_ASSIGNED TASK_
Up to and including the line with "Simulated; not a measurement.", repeat every line of the listing exactly, beginning at the first.
- Opening Delimiter -
["As", 0.1095, 0.3604, 0.0526], ["As", 0.3749, 0.1257, 0.0523], ["As", 0.1301, 0.871, 0.0465], ["As", 0.3608, 0.6206, 0.0443], ["As", 0.6294, 0.3879, 0.0435], ["As", 0.8598, 0.1382, 0.0425], ["As", 0.6069, 0.8648, 0.0324], ["As", 0.867, 0.6279, 0.0473], ["In", 0.0116, 0.2455, 0.9957], ["In", 0.2306, 0.0318, 0.0092], ["In", 0.0106, 0.7357, 0.0059], ["In", 0.2307, 0.4805, 0.0086], ["In", 0.475, 0.27, 0.0111], ["In", 0.7216, 0.0299, 0.9966], ["In", 0.466, 0.7069, 0.9857], ["In", 0.7888, 0.4786, 0.9995], ["O", 0.3077, 0.0714, 0.8756], ["N", 0.3251, 0.2408, 0.5925], ["Si", 0.3197, 0.1253, 0.9193], ["Si", 0.4205, 0.767, 0.8925], ["Si", 0.8217, 0.9769, 0.5762], ["O", 0.9773, 0.2808, 0.7296], ["O", 0.881, 0.154, 0.6752], ["N", 0.1025, 0.2848, 0.4976], ["O", 0.5762, 0.8795, 0.8137], ["Si", 0.2051, 0.4182, 0.7323], ["N", 0.4751, 0.5901, 0.6887], ["Si", 0.0717, 0.9398, 0.8711], ["N", 0.6931, 0.5096, 0.7302], ["N", 0.7161, 0.5636, 0.9009], ["O", 0.2221, 0.3876, 0.6359], ["Si", 0.9886, 0.4317, 0.6653], ["Si", 0.7411, 0.386, 0.6402], ["N", 0.2954, 0.849, 0.7442], ["Si", 0.598, 0.6058, 0.9125], ["Si", 0.6558, 0.9619, 0.717], ["N", 0.0441, 0.5181, 0.6305], ["Si", 0.0344, 0.289, 0.7719], ["Si", 0.0009, 0.5591, 0.5848], ["N", 0.2712, 0.138, 0.6578], ["Si", 0.7697, 0.0613, 0.7635], ["O", 0.563, 0.8317, 0.6064], ["Si", 0.202, 0.3081, 0.5993], ["O", 0.0821, 0.5879, 0.9852], ["Si", 0.5804, 0.1969, 0.8054], ["O", 0.6668, 0.7193, 0.7671], ["O", 0.9085, 0.8374, 0.9771], ["Si", 0.1054, 0.4054, 0.5243], ["N", 0.494, 0.3905, 0.7254], ["N", 0.8036, 0.0085, 0.9439], ["Si", 0.971, 0.151, 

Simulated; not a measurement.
{"formula": "Ti4Nb2Zn3C3", "space_group": "C2/c", "property": "relaxed structure and formation energy", "method": {"name": "r²SCAN", "program": "dft", "known_error": "On alloys and other crystals with few anions or none in our tests, it missed measured formation enthalpies by 0.05 eV per atom and volumes by 1.5% on average. Its competing phases and elements may have used any of our builds. Put on one zero, their energies agreed within 0.13 meV per atom in nine of ten, but about one magnetic run in fifty ended in another state."}, "notes": ["A learned potential took the relaxation's first steps, and DFT finished it. No distortion of lower symmetry was looked for, except any that an order of spins or orbitals brings, so the crystal may be unstable against one.", "The hull is built from a list of measured and predicted phases of these elements, in the same method. Most of those were relaxed by a learned potential and then loosely by DFT, which in a few left the potential's cell as it was.", "In our tests the cohesive energies of 22 transition metals missed by 0.4 eV per atom on average, and a compound carries its elements' errors in proportion.", "The states at the Fermi level are averaged over about 0.1 eV.", "A label such as Ti1 counts that element's sites, in the structure's order.", "Our list of phases has no other structure of this formula, so none was compared."], "structure": {"cell": {"a": 9.203, "b": 5.314, "c": 13.859, "beta": 102.93}, "sites": [["Ti", "8f", 0.1112, 0.0846, 0.0826], ["Ti", "8f", 0.2227, 0.0827, 0.4174], ["Nb", "8f", 0.0512, 0.4168, 0.9049], ["Zn", "4e", 0, 1.0148, 0.25], ["Zn", "8f", 0.2137, 0.3698, 0.249], ["C", "4c", 0.25, 0.25, 0], ["C", "8f", 0.0826, 0.252, 0.5001]], "relaxed_in": "r²SCAN", "before_relaxation": {"source": "a calculated one from the Open Quantum Materials Database", "space_group": "C2/c", "cell": {"a": 9.265, "b": 5.348, "c": 13.909, "beta": 102.79}, "sites": [["Ti", "8f", 0.111, 0.0838, 0.0828], ["Ti", "8f", 0.2226, 0.0832, 0.4172], ["Nb", "8f", 0.0525, 0.4165, 0.9066], ["Zn", "4e", 0, 0.9926, 0.25], ["Zn", "8f", 0.2029, 0.3801, 0.2489], ["C", "4c", 0.25, 0.25, 0], ["C", "8f", 0.0827, 0.2515, 0.5]]}}, "values": {"formation_energy_eV_per_atom": -0.577, "energy_above_hull_meV_per_atom": 65, "cohesive_energy_eV_per_atom": 5.48, "band_gap_eV": 0.0, "states_at_fermi_level_per_eV_per_atom": 0.46, "unenhanced_sommerfeld_coefficient_mJ_per_K2_per_mol_of_atoms": 1.08, "density_g_per_cm3": 6.13, "volume_Å3_per_atom": 13.76, "magnetic_order": "none", "dimensions_of_bonding": 3, "is_polar": false, "nearest_neighbours_Å": {"Ti–C": 2.09, "Nb–C": 2.18, "Zn–Zn": 2.73}, "neighbours": {"Ti1 and Ti2": "3 C at 2.09 to 2.11 Å, 3 Zn at 2.74 to 2.77 Å, 5 Ti at 2.85 to 3.07 Å and 4 Nb at 2.98 to 3.08 Å", "Nb": "3 C (2 at 2.18 and 1 at 2.19 Å), 8 Ti (2 at 2.98, 4 at 3.07 and 2 at 3.08 Å), 3 Zn (1 at 3.07 and 2 at 3.10 Å) and 1 Nb at 3.12 Å", "Zn1 and Zn2": "4 Zn at 2.73 to 2.74 Å, 4 Ti at 2.74 to 2.77 Å and 2 Nb at 3.07 to 3.10 Å", "C1 and C2": "4 Ti at 2.09 to 2.11 Å and 2 Nb at 2.18 to 2.19 Å [CTi₄Nb₂ octahedron, angles 85 to 94°]"}, "lowest_mixture_of_other_formulas": [{"formula": "Ti6C5", "space_group": "C2/m", "share_of_atoms": 0.509, "formation_energy_eV_per_atom": -0.984, "structure_is_from": "Alexandria"}, {"formula": "Nb6Zn7", "space_group": "R-3m", "share_of_atoms": 0.361, "formation_energy_eV_per_atom": -0.204, "structure_is_from": "the Materials Project"}, {"formula": "Ti3Zn3C", "space_group": "Fd-3m", "share_of_atoms": 0.13, "formation_energy_eV_per_atom": -0.521, "structure_is_from": "the Materials Project"}], "energy_above_that_mixture_meV_per_atom": 65}, "notes_on_the_results": {"notes": ["Through its 3 C, each Ti shares edges with 2 Ti and 1 Nb, and corners with 5 Ti (Ti–C–Ti 94 to 180°) and 4 Nb. Through its 3 C, Nb shares edges with 2 Ti and 1 Nb, and corners with 8 Ti and 1 Nb (Nb–C–Nb 180°). That count leaves out Zn.", "The formation energy is relative to ω-Ti (lower in r²SCAN than its usual form), bcc Nb, hcp Zn and graphite.", "No lower state came from starting with parallel or opposed spins."]}, "run_times": {"relaxation_and_ground_state": ["The learned potential PET-MAD, first guess at the structure, which DFT may not use (24 atoms): 6 s on 4 vCPUs (AMD EPYC).", "r²SCAN single point, 11 runs: from 9 s (24 atoms, 96 k-points, light settings) to 80 s (48 atoms, 48 k-points, spin-polarised, light settings) on 16 vCPUs, summing to 7.0 min.", "r²SCAN relaxation (24 atoms, 120 k-points, 7 steps): 30 s on 16 vCPUs (Intel Xeon).", "r²SCAN single point with band energies (24 atoms, 160 k-points, bands at 215 k-points): 47 s on 16 vCPUs (Intel Xeon).", "Together these used 2.2 vCPU-hours."]}}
"too_close_to_tell": 1}, "mean_difference": -0.05, "mean_absolute_difference_as_percent_of_the_mean_size": 34.5, "mean_absolute_difference_in_changes_between_members_as_percent_of_their_mean_size": null}, "rev-vdW-DF2 against r²SCAN+rVV10": {"on_each_member's_sign": {"agree": 2, "disagree": 0}, "on_each_pair's_order": {"agree": 0, "disagree": 0, "too_close_to_tell": 1}, "mean_difference": 0.01, "mean_absolute_difference_as_percent_of_the_mean_size": 6.9, "mean_absolute_difference_in_changes_between_members_as_percent_of_their_mean_size": null}, "CCSD(T) on a cluster against r²SCAN+rVV10": {"on_each_member's_sign": {"agree": 2, "disagree": 0}, "on_each_pair's_order": {"agree": 0, "disagree": 0, "too_close_to_tell": 1}, "mean_difference": -0.03, "mean_absolute_difference_as_percent_of_the_mean_size": 20.7, "mean_absolute_difference_in_changes_between_members_as_percent_of_their_mean_size": null}, "RPBE against r²SCAN+rVV10": {"on_each_member's_sign": {"agree": 0, "disagree": 2}, "on_each_pair's_order": {"agree": 0, "disagree": 0, "too_close_to_tell": 1}, "mean_difference": 0.23, "mean_absolute_difference_as_percent_of_the_mean_size": 158.6, "mean_absolute_difference_in_changes_between_members_as_percent_of_their_mean_size": null}, "ωB97M-V on a cluster against r²SCAN+rVV10": {"on_each_member's_sign": {"agree": 2, "disagree": 0}, "on_each_pair's_order": {"agree": 0, "disagree": 0, "too_close_to_tell": 1}, "mean_difference": -0.03, "mean_absolute_difference_as_percent_of_the_mean_size": 20.7, "mean_absolute_difference_in_changes_between_members_as_percent_of_their_mean_size": null}}}, {"quantity": "the reaction energy, in eV", "methods_and_checks": ["Plane-wave PAW DFT on slabs in VASP 6.6.1, with no zero-point terms. A learned potential proposed the structures, r²SCAN+rVV10 converged them, and any other method is a single point on those. This sort of step hasn't been checked against measurements. Where 19 of our saddles' energies from the gas were set against experiments, mostly for small molecules on silicon and metals, r²SCAN+rVV10 was off by 0.38 eV on average (76% of their mean size), and too low in 18. On the same structures the error was 0.30 eV (59%) in rev-vdW-DF2, 0.28 eV (56%) in RPBE. These checks, and any counts of repeated searches, are from calculations in our DFT code, another code. On our DFT code's structures for 81 cases, VASP's barriers and energies differed from that code's by a mean 0.016 eV in r²SCAN+rVV10 (1.4% of their mean size), by 0.009 eV or less in HSE06-D3(BJ) and RPBE (under 1%), and by 0.031 eV in rev-vdW-DF2 (3%). In the 38 quickest of 64 cases that were repeated whole, r²SCAN+rVV10's values differed by a median 0.013 eV (1%). But three of those searches ended with another path or site, and had values up to fourfold, or 1.5 eV, apart. RPBE has no dispersion term, so can put a state that dispersion binds, as it does a large adsorbed molecule, far too high. The methods' agreement is therefore also counted without it. A value “on a cluster” is a hybrid's on the slab, corrected to the named method on a cluster that is cut from it, and so isn't independent of that hybrid's."], "members": [{"member": "at a surface Ge atom next to Si", "note": "Its own record lists a doubt.", "r²SCAN+rVV10": -0.02, "CCSD(T) on a cluster": -0.12, "HSE06-D3(BJ)": -0.15, "rev-vdW-DF2": -0.02, "RPBE": 0.12, "ωB97M-V on a cluster": -0.07}, {"member": "at a surface Si atom", "note": "Its own record lists a doubt.", "r²SCAN+rVV10": 0.31, "CCSD(T) on a cluster": 0.23, "HSE06-D3(BJ)": 0.17, "rev-vdW-DF2": 0.3, "RPBE": 0.44, "ωB97M-V on a cluster": 0.27}], "agreement": {"margin": 0.03, "all methods but CCSD(T) on a cluster and RPBE and ωB97M-V on a cluster": {"on_each_member's_sign": {"agree": 1, "disagree": 0, "too_close_to_tell": 1}, "on_each_pair's_order": {"agree": 1, "disagree": 0}}, "all methods": {"on_each_member's_sign": {"agree": 1, "disagree": 1}, "on_each_pair's_order": {"agree": 1, "disagree": 0}}, "HSE06-D3(BJ) against r²SCAN+rVV10": {"on_each_member's_sign": {"agree": 1, "disagree": 0, "too_close_to_tell": 1}, "on_each_pair's_order": {"agree": 1, "disagree": 0}, "mean_difference": -0.135, "mean_absolute_difference_as_percent_of_the_mean_size": 81.8, "mean_absolute_difference_in_changes_between_members_as_percent_of_their_mean_size": 3.0}, "rev-vdW-DF2 against r²SCAN+rVV10": {"on_each_member's_sign": {"agree": 1, "disagree": 0, "too_close_to_tell": 1}, "on_each_pair's_order": {"agree": 1, "disagree": 0}, "mean_difference": -0.005, "mean_absolute_difference_as_percent_of_the_mean_size": 3.0, "mean_absolute_difference_in_changes_between_members_as_percent_of_their_mean_size": 3.0}, "CCSD(T) on a cluster against r²SCAN+rVV10": {"on_each_member's_sign": {"agree": 1, "disagree": 0, "too_close_to_tell": 1}, "on_each_pair's_order": {"agree": 1, "disagree": 0}, "mean_difference": -0.09, "mean_absolute_difference_as_percent_of_the_mean_size": 54.5, "mean_absolute_difference_in_changes_between_members_as_percent_of_their_mean_size": 6.1}, "RPBE against r²SCAN+rVV10": {"on_each_member's_sign": {"agree": 1, "disagree": 0, "too_close_to_tell": 1}, "on_each_pair's_order": {"agree": 1, "disagree": 0}, "mean_difference": 0.135, "mean_absolute_difference_as_percent_of_the_mean_size": 81.8, "mean_absolute_difference_in_changes_between_members_as_percent_of_their_mean_size": 3.0}, "ωB97M-V on a cluster against r²SCAN+rVV10": {"on_each_member's_sign": {"agree": 1, "disagree": 0, "too_close_to_tell": 1}, "on_each_pair's_order": {"agree": 1, "disagree": 0}, "mean_difference": -0.045, "mean_absolute_difference_as_percent_of_the_mean_size": 27.3, "mean_absolute_difference_in_changes_between_members_as_percent_of_their_mean_size": 3.0}}}]}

3.869], [3.869, 9.576, 3.869], [5.804, 8.208, 3.869], [3.869, 4.104, 3.869], [3.854, 5.442, 5.824], [1.954, 1.393, 5.806], [3.885, 0.012, 5.792], [1.921, 6.796, 5.8], [-0.011, 5.432, 5.819], [5.794, 1.415, 5.829], [-0.004, 0.051, 5.764], [5.795, 6.782, 5.789], [7.729, 9.542, 7.625], [3.905, 9.49, 7.66], [7.719, 4.126, 7.812], [1.937, 8.232, 7.66], [1.892, 2.74, 7.752], [5.853, 8.158, 7.687], [5.78, 2.765, 7.795], [3.837, 4.173, 7.913], [7.629, 10.898, 9.52], [1.871, 1.204, 9.538], [3.857, 5.921, 9.59], [3.8, 10.746, 9.62], [5.699, 1.284, 9.623], [0.117, 5.466, 9.793], [1.818, 7.117, 9.743], [5.94, 6.956, 9.754], [3.641, 2.828, 11.09], [0.452, 1.7, 11.514], [0.67, 4.121, 11.686], [5.915, 8.574, 11.555], [3.786, 9.664, 11.759], [0.022, 10.15, 11.783], [2.646, 5.65, 11.714], [1.632, 8.216, 11.943], [5.493, 0.749, 12.111], [6.734, 6.214, 12.215], [4.714, 5.008, 12.823], [7.255, 8.734, 13.698], [1.189, 6.53, 13.877], [1.941, 0.225, 13.94], [4.09, 2.314, 14.031], [2.54, 4.423, 13.973], [6.948, 3.517, 14.097], [4.195, 7.612, 14.114], [5.757, 11.047, 14.405], [6.729, 6.566, 15.503], [4.508, 4.866, 15.562], [1.715, 8.579, 15.603], [1.74, 2.843, 15.711], [7.254, 1.254, 15.998], [4.052, 10.019, 15.825], [1.632, 5.726, 16.952], [4.35, 2.058, 17.022], [6.9, 9.276, 16.929], [4.269, 7.418, 17.012], [6.906, 3.872, 17.137], [1.814, 0.163, 17.031], [1.728, 3.0, 18.527], [4.31, 4.786, 18.34], [4.322, 10.255, 18.452], [6.702, 1.07, 18.685], [6.753, 6.532, 18.293], [1.76, 8.418, 18.403], [6.87, 3.903, 20.103], [1.69, 0.294, 19.88], [4.283, 7.574, 19.884], [1.765, 5.633, 19.849], [4.254, 2.083, 19.862], [7.02, 9.309, 19.778]]}, "structure_relaxed_in_r2scan": {"lattice_angstrom": [[7.738, 0.0, 0.0], [0.0, 10.944, 0.0], [1.886, -2.398, 38.75]], "species": ["Pd", "Pd", "Pd", "Pd", "Pd", "Pd", "P", "P", "La", "La", "La", "Pd", "Pd", "Pd", "Pd", "Pd", "P", "P", "P", "Al", "Pd", "Al", "Al", "Al", "Al", "Al", "Al", "P", "P", "Al", "P", "P", "P", "P", "P", "P", "Al", "Al", "Al", "Al", "Al", "Al", "Al", "Al", "P", "P", "P", "P", "Al", "P", "Al", "P", "Al", "P", "Al", "P", "Al", "P", "Al", "P", "Al", "P", "Al", "P", "Al", "P", "Al", "P", "Al", "P", "Al", "P", "Al", "P", "Al", "P", "Al", "P", "Al", "P", "Al", "P", "Al", "P", "Al", "P", "Al", "P", "Al", "P", "Al", "P", "Al", "P", "Al", "P", "Al", "P", "Al", "P", "Al", "P", "Al", "P", "P", "P", "P", "Al", "Al", "Al", "Al", "P", "Al", "P", "Al", "Al", "P", "Al", "P", "P", "La", "Pd", "P", "Al", "P", "P", "Pd", "Al", "Pd", "Pd", "P", "Pd", "Pd", "La", "Pd", "Al", "La", "La", "Al", "Pd", "Pd", "Pd", "Pd", "Pd", "Pd", "La", "La", "La", "Pd", "Pd", "Pd", "Pd", "Pd", "Pd", "Pd", "Pd", "Pd", "La", "La", "La", "Pd", "Pd", "Pd"], "cartesian_positions_angstrom": [[2.902, 2.056, -17.773], [2.126, 7.056, -17.595], [5.234, 9.187, -17.699], [7.52, 10.67, -17.515], [5.103, 3.645, -17.305], [7.567, 5.401, -17.374], [1.081, 1.419, -16.474], [3.359, 8.668, -16.387], [5.052, 0.693, -16.056], [2.431, 4.405, -15.952], [-0.031, 7.892, -15.72], [7.341, 3.203, -15.57], [1.885, 10.373, -15.45], [5.625, 5.192, -15.135], [3.971, 8.998, -14.204], [1.514, 1.956, -13.964], [5.591, 7.149, -13.76], [6.578, 1.81, -13.739], [1.78, 6.517, -13.669], [7.657, 4.941, -13.668], [4.255, 2.541, -13.606], [0.17, 10.803, -13.638], [3.936, 5.516, -13.322], [3.17, 0.294, -13.338], [1.855, 7.998, -11.744], [1.966, 2.809, -11.718], [5.758, 8.185, -11.664], [7.73, 9.495, -11.67], [3.744, 9.507, -11.698], [5.908, 2.705, -11.568], [-0.007, 4.144, -11.462], [3.951, 4.106, -11.458], [1.939, 1.382, -9.764], [5.807, 1.276, -9.703], [5.796, 6.896, -9.662], [1.944, 6.841, -9.666], [0.039, 10.905, -9.73], [3.833, 10.915, -9.73], [7.728, 5.529, -9.604], [3.892, 5.504, -9.577], [1.928, 2.721, -7.786], [5.805, 2.695, -7.77], [1.94, 8.216, -7.746], [5.806, 8.249, -7.736], [0.017, 9.591, -7.751], [3.86, 9.595, -7.754], [7.726, 4.087, -7.729], [3.876, 4.076, -7.708], [0.007, 0.004, -5.809], [5.804, 6.849, -5.812], [-0.004, 5.466, -5.806], [5.806, 1.363, -5.805], [3.863, 0.007, -5.811], [1.934, 6.838, -5.81], [3.872, 5.47, -5.799], [1.933, 1.379, -5.818], [1.935, 2.736, -3.869], [0.0, 9.576, -3.869], [1.935, 8.208, -3.869], [0.0, 4.104, -3.869], [5.804, 2.736, -3.869], [3.869, 9.576, -3.869], [5.804, 8.208, -3.869], [3.869, 4.104, -3.869], [3.869, 5.472, -1.935], [1.935, 1.368, -1.935], [3.869, 10.944, -1.935], [1.935, 6.84, -1.935], [0.0, 5.472, -1.935], [5.804, 1.368, -1.935], [0.0, 10.944, -1.935], [5.804, 6.84, -1.935], [5.804, 8.208, 0.0], [3.869, 4.104, 0.0], [5.804, 2.736, 0.0], [3.869, 9.576, 0.0], [1.935, 8.208, 0.0], [0.0, 4.104, 0.0], [1.935, 2.736, 0.0], [0.0, 9.576, 0.0], [0.0, 0.0, 1.935], [5.804, 6.84, 1.935], [0.0, 5.472, 1.935], [5.804, 1.368, 1.935], [3.869, 0.0, 1.935], [1.935, 6.84, 1.935], [3.869, 5.472, 1.935], [1.935, 1.368, 1.935], [1.935, 2.736, 3.869], [0.0, 9.576, 3.869], [1.935, 8.208, 3.869], [0.0, 4.104, 3.869], [5.804, 2.736, 3.869], [3.869, 9.576, 3.869], [5.804, 8.208, 3.869], [3.869, 4.104, 3.869], [3.87, 5.445, 5.826], [1.96, 1.398, 5.813], [3.889, 0.013, 5.798], [1.931, 6.796, 5.799], [0.001, 5.424, 5.84], [5.803, 1.414, 5.828], [0.007, 0.046, 5.775], [5.812, 6.788, 5.783], [7.765, 9.548, 7.635], [3.923, 9.496, 7.66], [7.736, 4.114, 7.84], [1.965, 8.22, 7.676], [1.919, 2.736, 7.776], [5.88, 8.171, 7.681], [5.803, 2.737, 7.813], [3.865, 4.167, 7.888], [7.675, 10.894, 9.543], [1.913, 1.215, 9.573], [3.881, 5.909, 9.562], [3.824, 10.736, 9.642], [5.725, 1.256, 9.644], [0.123, 5.44, 9.837], [1.817, 7.08, 9.751], [5.952, 6.956, 9.718], [3.704, 2.877, 11.106], [0.478, 1.704, 11.497], [0.728, 4.105, 11.753], [5.928, 8.533, 11.55], [3.801, 9.646, 11.762], [0.022, 10.091, 11.78], [2.719, 5.702, 11.698], [1.671, 8.232, 11.917], [5.633, 0.868, 12.185], [6.671, 6.145, 12.086], [4.681, 4.994, 12.94], [7.216, 8.712, 13.724], [1.141, 6.558, 13.824], [1.951, 0.202, 13.918], [4.007, 2.357, 14.016], [2.454, 4.443, 13.952], [6.919, 3.544, 14.121], [4.2, 7.633, 14.109], [5.739, 11.13, 14.463], [6.735, 6.567, 15.553], [4.446, 4.876, 15.581], [1.686, 8.542, 15.61], [1.739, 2.853, 15.733], [7.261, 1.302, 16.099], [4.034, 10.007, 15.807], [1.613, 5.759, 16.976], [4.331, 2.043, 16.982], [6.862, 9.281, 16.916], [4.241, 7.418, 17.025], [6.841, 3.931, 17.154], [1.814, 0.142, 17.002], [1.71, 3.129, 18.514], [4.256, 4.812, 18.356], [4.227, 10.24, 18.423], [6.539, 1.021, 18.732], [6.717, 6.557, 18.342], [1.734, 8.472, 18.423], [6.809, 3.961, 20.135], [1.668, 0.38, 19.873], [4.227, 7.607, 19.9], [1.661, 5.667, 19.933], [4.198, 2.222, 19.864], [7.023, 9.333, 19.779]]}}], "notes_on_the_results": {"notes": ["in all of its cells the two crystals have mixed, so the interface isn't abrupt: the barrier there is that of the mixed layer found, and not of the contact's own crystal and face, and the interface energy includes the heat of that reaction, as far as this thin cell and short search let it go", "the search could add or remove atoms at the chemical potentials given, as if from a reservoir, and the interface energy includes what that gained; had the two crystals been their only source, with pure elements left over, the same cells would give 0.64 J/m², or less if those elements reacted in turn"]}, "run_times": ["structure search with the learned potential PET-MAD, 2 runs (163 to 234 atoms): 879 to 1,076 s each on 16 vCPUs (AMD EPYC).", "r²SCAN relaxation in our DFT code, 2 runs (163 to 234 atoms): 334 to 600 s each on 16 vCPUs (AMD EPYC).", "r²SCAN single point in our DFT code (234 atoms): 666 s on 60 vCPUs (Intel Xeon).", "r²SCAN single point in our DFT code (163 atoms): 94 s on 16 vCPUs (AMD EPYC)."]}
- Closing Delimiter -
_ANSWER TO THE PROBLEM_
["As", 0.1095, 0.3604, 0.0526], ["As", 0.3749, 0.1257, 0.0523], ["As", 0.1301, 0.871, 0.0465], ["As", 0.3608, 0.6206, 0.0443], ["As", 0.6294, 0.3879, 0.0435], ["As", 0.8598, 0.1382, 0.0425], ["As", 0.6069, 0.8648, 0.0324], ["As", 0.867, 0.6279, 0.0473], ["In", 0.0116, 0.2455, 0.9957], ["In", 0.2306, 0.0318, 0.0092], ["In", 0.0106, 0.7357, 0.0059], ["In", 0.2307, 0.4805, 0.0086], ["In", 0.475, 0.27, 0.0111], ["In", 0.7216, 0.0299, 0.9966], ["In", 0.466, 0.7069, 0.9857], ["In", 0.7888, 0.4786, 0.9995], ["O", 0.3077, 0.0714, 0.8756], ["N", 0.3251, 0.2408, 0.5925], ["Si", 0.3197, 0.1253, 0.9193], ["Si", 0.4205, 0.767, 0.8925], ["Si", 0.8217, 0.9769, 0.5762], ["O", 0.9773, 0.2808, 0.7296], ["O", 0.881, 0.154, 0.6752], ["N", 0.1025, 0.2848, 0.4976], ["O", 0.5762, 0.8795, 0.8137], ["Si", 0.2051, 0.4182, 0.7323], ["N", 0.4751, 0.5901, 0.6887], ["Si", 0.0717, 0.9398, 0.8711], ["N", 0.6931, 0.5096, 0.7302], ["N", 0.7161, 0.5636, 0.9009], ["O", 0.2221, 0.3876, 0.6359], ["Si", 0.9886, 0.4317, 0.6653], ["Si", 0.7411, 0.386, 0.6402], ["N", 0.2954, 0.849, 0.7442], ["Si", 0.598, 0.6058, 0.9125], ["Si", 0.6558, 0.9619, 0.717], ["N", 0.0441, 0.5181, 0.6305], ["Si", 0.0344, 0.289, 0.7719], ["Si", 0.0009, 0.5591, 0.5848], ["N", 0.2712, 0.138, 0.6578], ["Si", 0.7697, 0.0613, 0.7635], ["O", 0.563, 0.8317, 0.6064], ["Si", 0.202, 0.3081, 0.5993], ["O", 0.0821, 0.5879, 0.9852], ["Si", 0.5804, 0.1969, 0.8054], ["O", 0.6668, 0.7193, 0.7671], ["O", 0.9085, 0.8374, 0.9771], ["Si", 0.1054, 0.4054, 0.5243], ["N", 0.494, 0.3905, 0.7254], ["N", 0.8036, 0.0085, 0.9439], ["Si", 0.971, 0.151, 

Simulated; not a measurement.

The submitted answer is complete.